_Document extract_:
__________________________________________________
[v3,5/5] malloc: Add tcache path for calloc

Message ID 20240829062732.1663342-6-wangyang.guo@intel.com
State Under Review
Delegated to: Florian Weimer
Headers
Series malloc: TCACHE improvement for free and calloc |

Checks

Context Check Description
redhat-pt-bot/TryBot-apply_patch success Patch applied to master at the time it was sent
redhat-pt-bot/TryBot-32bit success Build for i686
linaro-tcwg-bot/tcwg_glibc_build--master-arm success Build passed
linaro-tcwg-bot/tcwg_glibc_build--master-aarch64 success Build passed
linaro-tcwg-bot/tcwg_glibc_check--master-arm success Test passed
linaro-tcwg-bot/tcwg_glibc_check--master-aarch64 success Test passed

Commit Message

Guo, Wangyang Aug. 29, 2024, 6:27 a.m. UTC
  This commit add tcache support in calloc() which can largely improve
the performance of small size allocation, especially in multi-thread
scenario. clear_mem() and tcache_available() is split out as a helper
function for better reusing the code.

Also fix tst-safe-linking failure after enabling tcache. In previous,
calloc() is used as a way to by-pass tcache in memory allocation and
trigger safe-linking check in fastbins path. With tcache enabled, it
needs extra workarounds to bypass tcache.

Result of bench-malloc-thread benchmark

Test Platform: Xeon-8380
Bench Function: calloc
Ratio: New / Original time_per_iteration (Lower is Better)

Threads#   | Ratio
-----------|------
1 thread   | 0.724
4 threads  | 0.534

---
Changes in v3:
- Split out tcache_available() as helper function.
- Link to v2: https://sourceware.org/pipermail/libc-alpha/2024-August/159430.html
Changes in v2:
- Merge tst-safe-linking fix to make sure CI check pass.
__________________________________________________
_Exercise requirements_: According to the patch page about adding a tcache path for calloc, on which test platform was the bench-malloc-thread benchmark run?
__________________________________________________
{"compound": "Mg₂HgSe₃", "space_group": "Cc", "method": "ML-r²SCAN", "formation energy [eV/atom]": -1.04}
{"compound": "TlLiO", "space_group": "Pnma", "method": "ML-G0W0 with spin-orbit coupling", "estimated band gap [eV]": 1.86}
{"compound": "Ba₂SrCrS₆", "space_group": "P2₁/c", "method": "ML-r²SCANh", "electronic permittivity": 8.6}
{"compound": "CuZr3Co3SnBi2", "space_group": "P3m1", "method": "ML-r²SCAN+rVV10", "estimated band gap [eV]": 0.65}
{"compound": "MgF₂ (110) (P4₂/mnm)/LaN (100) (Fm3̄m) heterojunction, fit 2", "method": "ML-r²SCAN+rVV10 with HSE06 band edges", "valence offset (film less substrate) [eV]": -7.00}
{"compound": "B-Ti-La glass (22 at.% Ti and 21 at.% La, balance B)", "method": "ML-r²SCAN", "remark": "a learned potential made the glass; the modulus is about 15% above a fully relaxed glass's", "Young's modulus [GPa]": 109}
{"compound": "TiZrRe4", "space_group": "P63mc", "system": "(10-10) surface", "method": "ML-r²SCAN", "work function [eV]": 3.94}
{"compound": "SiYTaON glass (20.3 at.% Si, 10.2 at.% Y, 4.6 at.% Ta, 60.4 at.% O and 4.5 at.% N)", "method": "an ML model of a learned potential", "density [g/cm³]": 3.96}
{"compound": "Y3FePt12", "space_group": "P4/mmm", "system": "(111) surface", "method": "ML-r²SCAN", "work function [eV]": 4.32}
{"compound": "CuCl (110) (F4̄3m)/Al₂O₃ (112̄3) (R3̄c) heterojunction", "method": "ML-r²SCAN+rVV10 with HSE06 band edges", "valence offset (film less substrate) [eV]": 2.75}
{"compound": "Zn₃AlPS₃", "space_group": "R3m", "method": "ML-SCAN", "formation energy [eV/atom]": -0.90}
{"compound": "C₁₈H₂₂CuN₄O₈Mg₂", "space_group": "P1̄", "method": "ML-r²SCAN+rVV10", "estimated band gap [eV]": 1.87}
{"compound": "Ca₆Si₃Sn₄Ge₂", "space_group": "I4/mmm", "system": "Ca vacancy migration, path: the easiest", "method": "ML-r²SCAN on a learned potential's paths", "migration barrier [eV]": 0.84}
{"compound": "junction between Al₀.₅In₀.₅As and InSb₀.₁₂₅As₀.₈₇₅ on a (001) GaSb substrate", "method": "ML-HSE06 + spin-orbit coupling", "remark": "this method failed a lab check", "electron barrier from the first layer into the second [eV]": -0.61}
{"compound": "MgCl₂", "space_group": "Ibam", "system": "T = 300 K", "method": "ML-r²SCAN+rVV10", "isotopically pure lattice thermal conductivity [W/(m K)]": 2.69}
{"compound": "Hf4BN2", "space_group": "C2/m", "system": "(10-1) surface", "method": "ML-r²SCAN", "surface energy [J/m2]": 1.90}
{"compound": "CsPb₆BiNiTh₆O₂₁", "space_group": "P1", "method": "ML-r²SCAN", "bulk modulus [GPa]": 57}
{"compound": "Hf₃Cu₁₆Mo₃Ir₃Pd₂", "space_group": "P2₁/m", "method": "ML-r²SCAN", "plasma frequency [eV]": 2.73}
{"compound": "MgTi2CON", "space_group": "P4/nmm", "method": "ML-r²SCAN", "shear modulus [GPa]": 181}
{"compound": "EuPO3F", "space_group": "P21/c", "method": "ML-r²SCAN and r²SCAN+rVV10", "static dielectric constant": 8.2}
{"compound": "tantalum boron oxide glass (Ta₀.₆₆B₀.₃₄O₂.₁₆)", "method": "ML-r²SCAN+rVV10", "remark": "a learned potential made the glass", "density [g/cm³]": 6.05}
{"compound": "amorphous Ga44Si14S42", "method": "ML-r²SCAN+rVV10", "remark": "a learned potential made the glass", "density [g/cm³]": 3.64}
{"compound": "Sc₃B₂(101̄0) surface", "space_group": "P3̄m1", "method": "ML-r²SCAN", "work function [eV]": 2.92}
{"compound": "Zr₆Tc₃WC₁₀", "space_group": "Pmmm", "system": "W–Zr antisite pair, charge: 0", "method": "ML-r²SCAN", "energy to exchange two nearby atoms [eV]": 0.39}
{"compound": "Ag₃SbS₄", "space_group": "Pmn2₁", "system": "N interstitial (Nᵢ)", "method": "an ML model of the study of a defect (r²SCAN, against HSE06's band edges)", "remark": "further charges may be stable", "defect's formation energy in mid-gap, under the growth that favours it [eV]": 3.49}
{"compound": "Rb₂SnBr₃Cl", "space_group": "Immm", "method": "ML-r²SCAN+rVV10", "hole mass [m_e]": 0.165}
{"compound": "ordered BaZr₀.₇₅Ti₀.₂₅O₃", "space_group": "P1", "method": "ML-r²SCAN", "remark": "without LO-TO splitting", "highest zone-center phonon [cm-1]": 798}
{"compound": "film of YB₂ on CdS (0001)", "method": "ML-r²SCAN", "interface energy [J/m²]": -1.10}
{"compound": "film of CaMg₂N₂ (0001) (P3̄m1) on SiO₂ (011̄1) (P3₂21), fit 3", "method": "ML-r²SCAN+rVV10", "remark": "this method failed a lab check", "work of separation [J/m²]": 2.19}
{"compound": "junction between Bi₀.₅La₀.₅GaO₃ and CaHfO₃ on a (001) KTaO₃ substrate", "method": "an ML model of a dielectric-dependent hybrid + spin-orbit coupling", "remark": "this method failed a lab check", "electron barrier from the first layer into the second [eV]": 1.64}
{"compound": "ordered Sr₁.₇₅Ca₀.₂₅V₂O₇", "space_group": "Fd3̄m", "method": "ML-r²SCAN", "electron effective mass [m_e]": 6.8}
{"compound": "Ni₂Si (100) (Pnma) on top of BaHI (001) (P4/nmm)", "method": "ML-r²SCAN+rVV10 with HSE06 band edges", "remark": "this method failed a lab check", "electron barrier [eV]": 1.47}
__________________________________________________
_Response_: Xeon-8380